Rutten is the President of the Rhetoric Society of Europe (RSE) and Board member of the International Association for Cultural Studies (ACS)
Elizabeth Weiser is Associate Professor at the Department of English at the Ohio State University.
Weiser is a Burkean theorist, who studies the dynamic between identification and division as these pertain to civic life. Her book Burke, War, Words (2008) traces the development of the dialectic in dramatism as a response to war. In the book Museum Rhetoric: Building Civic Identities in National Spaces (2017) she looks at the formation of national identity in some 60 museums in 22 countries and posits a cultural nationalism that is both critical and celebratory.
Weiser has co-edited collections in feminist historiography and audience studies and has published articles/chapters in journals and monographs in the fields of rhetoric, museum studies, linguistics and education.
She has earned a variety of awards and acknowledgements for her work and is currently serving as national treasurer of the Kenneth Burke Society. She co-coordinates the WRL concentration and the minor in professional writing on the Newark campus and directs the minor’s internship program, which focuses on service to local nonprofit organizations. Her current teaching includes courses in professional writing, rhetorical theory, stylistics and linguistics.
Christian Kock is Professor of Rhetoric at the University of Copenhagen. He has done research on political argumentation and debate, the history of rhetoric, rhetorical citizenship, credibility, journalism, literary studies, aesthetics, linguistics and writing pedagogy.
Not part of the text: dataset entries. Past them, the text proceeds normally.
{"formula": "BaAu2SnSe3S", "sg": "P1", "xc": "r2SCAN with spin–orbit coupling", "remark": "The undoped crystal's own electrons and holes change the coefficient by 10 μV/K or more up to 10¹⁸ per cm³ at 900 K, and the second set's often at heavier doping and lower temperature too. Those values hang on the gap, and on giving electrons and holes the same relaxation time. r2SCAN usually makes a gap too narrow. HSE06 gives these bands a gap of 1.29 eV", "intrinsic thermopower along the most conductive direction at 600 K [μV K⁻¹]": 300, "intrinsic thermopower along the most conductive direction at 900 K [μV K⁻¹]": 310, "intrinsic Seebeck coefficient along the second most conductive axis at 600 K [μV K⁻¹]": 44, "intrinsic Seebeck coefficient along the second most conductive axis at 900 K [μV K⁻¹]": 141, "Seebeck coeff. (intrinsic, 3rd most conductive direction, 600 K) [μV K⁻¹]": -554, "Seebeck coeff. (intrinsic, 3rd most conductive direction, 900 K) [μV K⁻¹]": -294}
{"formula": "SnSe2", "sg": "Fd-3m", "xc": "r2SCAN+rVV10", "average second-order on-site IFC of Sn atoms [N/m]": 146, "average second-order on-site IFC of Se atoms [N/m]": 103}
{"formula": "Bi₆Sr₄O₁₉", "sg": "I23", "case": "n-type carriers", "xc": "HSE06 with spin–orbit coupling", "peak τ-scaled power factor σS²/τ at 300 K [×10¹⁰ W/(m K² s)]": 2.5, "peak τ-scaled power factor σS²/τ at 600 K [×10¹⁰ W/(m K² s)]": 6.8, "peak τ-scaled power factor σS²/τ at 900 K [×10¹⁰ W/(m K² s)]": 12}
{"formula": "ZnHg₂S₃", "sg": "Cmc2₁", "xc": "r2SCAN with spin–orbit coupling", "remark": "The undoped crystal's own electrons and holes change the coefficient by 10 μV/K or more up to 10¹⁸ per cm³ at 600 K and up to 10¹⁹ at 900 K, and the second set's often at heavier doping and lower temperature too. Those values, of which some even have their sign reversed, hang on the gap, and on giving electrons and holes the same relaxation time. r2SCAN usually makes a gap too narrow. HSE06 gives these bands a gap of 1.25 eV", "intrinsic a-axis thermopower at 600 K [μV K⁻¹]": -403, "intrinsic a-axis thermopower at 900 K [μV K⁻¹]": -265, "undoped thermopower at 600 K with ∇T along b [μV K⁻¹]": -415, "undoped thermopower at 900 K with ∇T along b [μV K⁻¹]": -267, "c-axis Seebeck coefficient αc (undoped, T = 600 K) [μV K⁻¹]": -450, "c-axis Seebeck coefficient αc (undoped, T = 900 K) [μV K⁻¹]": -291}
{"formula": "Al₆Fe", "sg": "Cmcm", "xc": "r2SCAN", "remark": "without LO-TO splitting", "top zone-centre optical mode [cm⁻¹]": 466}
{"formula": "NaI", "sg": "Fm-3m", "xc": "r2SCAN+rVV10", "average Na vibrational frequency ωav [cm⁻¹]": 130, "average I vibrational frequency ωav [cm⁻¹]": 63}
{"formula": "ordered CdSnSb₁.₅As₀.₅", "sg": "C2", "xc": "r2SCAN+rVV10", "average second-order on-site IFC of Cd atoms [N/m]": 81, "average second-order on-site IFC of Sn atoms [N/m]": 140, "average second-order on-site IFC of Sb atoms [N/m]": 126, "average second-order on-site IFC of As atoms [N/m]": 134}
{"formula": "Ta₂SrO₆", "sg": "P3̄1m", "case": "holes in the valence band", "xc": "r2SCAN with spin–orbit coupling", "thermopower at 300 K for a doping level of 1e+18 cm⁻³ [μV K⁻¹]": 745, "thermopower at 300 K for a doping level of 1e+19 cm⁻³ [μV K⁻¹]": 547, "thermopower at 300 K for a doping level of 1e+20 cm⁻³ [μV K⁻¹]": 350, "thermopower at 300 K for a doping level of 1e+21 cm⁻³ [μV K⁻¹]": 157}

Calculated properties

crystal; system; theory; remark; result
adsorbate-free monoclinic HfO2(001) surface; ordered monolayer of the thiol C18H38S (R-SH → RS* + H*, R = octadecyl, H* on a surface anion), 1-molecule cell, 3.79 molecules/nm²; r2SCAN+rVV10 on rev-vdW-DF2 geometries; not checked against measurements; reaction energy per molecule relative to the uncoated surface and gas-phase molecules (negative = favorable) -3.30 eV
pristine (100) facet of Cu; ordered monolayer of the phosphonic acid C4H11O3P (R-PO(OH)2 → RPO3H* + ½ H2, R = butyl), 2-molecule cell, 4.51 molecules/nm²; rev-vdW-DF2; not checked against measurements; "reaction energy per molecule relative to the uncoated surface and gas-phase molecules (negative = favorable) -1.98 eV; area-normalised energy of reaction between the uncoated substrate and the vapour (negative when exothermic) -8.9 eV/nm²; work function of the bare surface 4.81 eV"
pristine (110) facet of Mo; ordered monolayer of the phosphonic acid C6H6F9O3P (R-PO(OH)2 → RPO3H* + ½ H2, R = 1H,1H,2H,2H-perfluorohexyl), 1-molecule cell, 2.86 molecules/nm²; r2SCAN+rVV10 on rev-vdW-DF2 geometries; not checked against measurements; "reaction energy per molecule relative to the uncoated surface and gas-phase molecules (negative = favorable) -3.38 eV; work function of the bare surface 4.76 eV"
hydroxylated α-Al2O3(0001), with 15.3 bridging OH per nm²; ordered monolayer of the silanetriol C6H8O3Si (O-H* + R-Si(OH)3 → O-Si(OH)2R* + H2O, R = phenyl), 3.41 molecules per nm², 2 per cell; BEEF-vdW on rev-vdW-DF2 geometries; "not checked against measurements; the silanes aren't cross-linked"; reaction energy per molecule relative to the uncoated surface and gas-phase molecules (negative = favorable) 0.09 eV
pristine (0001) facet of Ru; ordered monolayer of the alkyne C8H6 (R-C≡CH → RCC* + ½ H2, R = phenyl), 2-molecule cell, 4.54 molecules/nm²; rev-vdW-DF2; not checked against measurements; "reaction energy per molecule relative to the uncoated surface and gas-phase molecules (negative = favorable) -2.76 eV; area-normalised energy of reaction between the uncoated substrate and the vapour (negative when exothermic) -12.5 eV/nm²; work function of the bare surface 5.33 eV"
TiO2(101) (anatase, clean surface); ordered monolayer of the carboxylic acid C9H18O2 (R-COOH → RCOO* + H*, R = octyl, H* on a surface anion), 1-molecule cell, 2.58 molecules/nm²; r2SCAN+rVV10 on rev-vdW-DF2 geometries; not checked against measurements; reaction energy per molecule relative to the uncoated surface and gas-phase molecules (negative = favorable) -2.03 eV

Computed values

TlSe-type InGaSe2 (I4/mcm), -0.75% biaxial strain in the (110) plane; PET-OMat-S (machine-learned potential); strain energy E_s: 0.505 meV/atom; mean in-plane stress σ_∥ (positive = tensile): -0.427 GPa
cadmium telluride (CdTe), uniaxially strained by -1% along [001]; SCAN; strain energy E_s: 0.323 meV/atom; uniaxial stress σ (positive in tension): -0.246 GPa
monoclinic Si4TaV (P2, No. 3), under biaxial strain of +3% in the (001) plane; PET-MAD-S 1.6 (machine-learned potential); strain energy E_s: 30.35 meV/atom; mean in-plane stress σ_∥ (positive = tensile): 11.38 GPa
rhombohedral BiSb3SeTe5 (R3m, No. 160), under biaxial strain of -1% in the (0001) plane; MACE-MPA-0+D3(BJ) (machine-learned potential); strain energy E_s: 1.102 meV/atom; mean in-plane stress σ_∥ (positive = tensile): -0.570 GPa
orthorhombic Au6GeSn (Pmm2, No. 25), (001) biaxial strain, ε_∥ = -2.4%, ε_⊥ = 0; PET-MAD-S 1.6 (machine-learned potential) (remark: doubtful: it relaxed to a cell whose proportions differ from the given one's by over 8%); strain energy E_s: 19.21 meV/atom; mean in-plane stress σ_∥ (positive = tensile): -7.380 GPa
monoclinic Cu2O2Pb (C2/c, No. 15), under biaxial strain of -0.75% in the (010) plane; SevenNet-0 (machine-learned potential); strain energy E_s: 0.444 meV/atom; mean in-plane stress σ_∥ (positive = tensile): -0.615 GPa
monoclinic Ga2In3Sb5 (Cm, No. 8), uniaxially strained by +1.2% along [100]; PET-MAD-S 1.6+D3(BJ) (machine-learned potential); strain energy E_s: 1.044 meV/atom; uniaxial stress σ (positive in tension): 0.876 GPa
tetragonal Cd3SeTe2 (I-4m2, No. 119), under biaxial strain of +1.6% in the (001) plane; bond-order (force field); strain energy E_s: 2.703 meV/atom; mean in-plane stress σ_∥ (positive = tensile): 0.844 GPa
trigonal N6Nb4TaZr (P3m1, No. 156), under biaxial strain of +0.75% in the (0001) plane; PET-MAD-S 1.6 (machine-learned potential); strain energy E_s: 2.290 meV/atom; mean in-plane stress σ_∥ (positive = tensile): 4.470 GPa
orthorhombic FeMnNi3Pd3 (Amm2, No. 38), (001) biaxial strain, ε_∥ = +3%, ε_⊥ = 0; PET-OMat-S (machine-learned potential); strain energy E_s: 23.94 meV/atom; mean in-plane stress σ_∥ (positive = tensile): 9.061 GPa
orthorhombic Pb2SSe2Sn (Immm, No. 71), under uniaxial strain of +1.5% in the [100] direction, other dimensions fixed; DFT (PBE); strain energy E_s: 1.683 meV/atom; uniaxial stress σ (positive in tension): 1.245 GPa
TiMoN2 (P-6m2), -1.2% uniaxial strain along [1-100]; PET-OMat-S (machine-learned potential); strain energy E_s: 1.925 meV/atom; uniaxial stress σ (positive in tension): -5.243 GPa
First-principles data

Compound  Space group  Theory  Remark  Alloy formation enthalpy from the Pmn21 parent compounds Ag2CdSiS4 and Ag2CdGeS4 [meV per atom]
Ag4Cd2GeS8Si  Pm  OFR2  doubtful: it includes the strain energy of another functional's geometry  0.493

Han initiated the Academic Writing Center af the University of Copenhagen, has been a Visiting Professor at Indiana University, Bloomington, and is author, editor, co-author or co-editor of c. 20 books in rhetoric, linguistics, argumentation, journalism, political debate, and literature, as well as numerous articles for scholarly as well general audiences.
He is frequently used as a commentator on rhetoric and political debate in the media. He has chaired or served on various committees under the Ministry of Education and the Minsistry of Culture.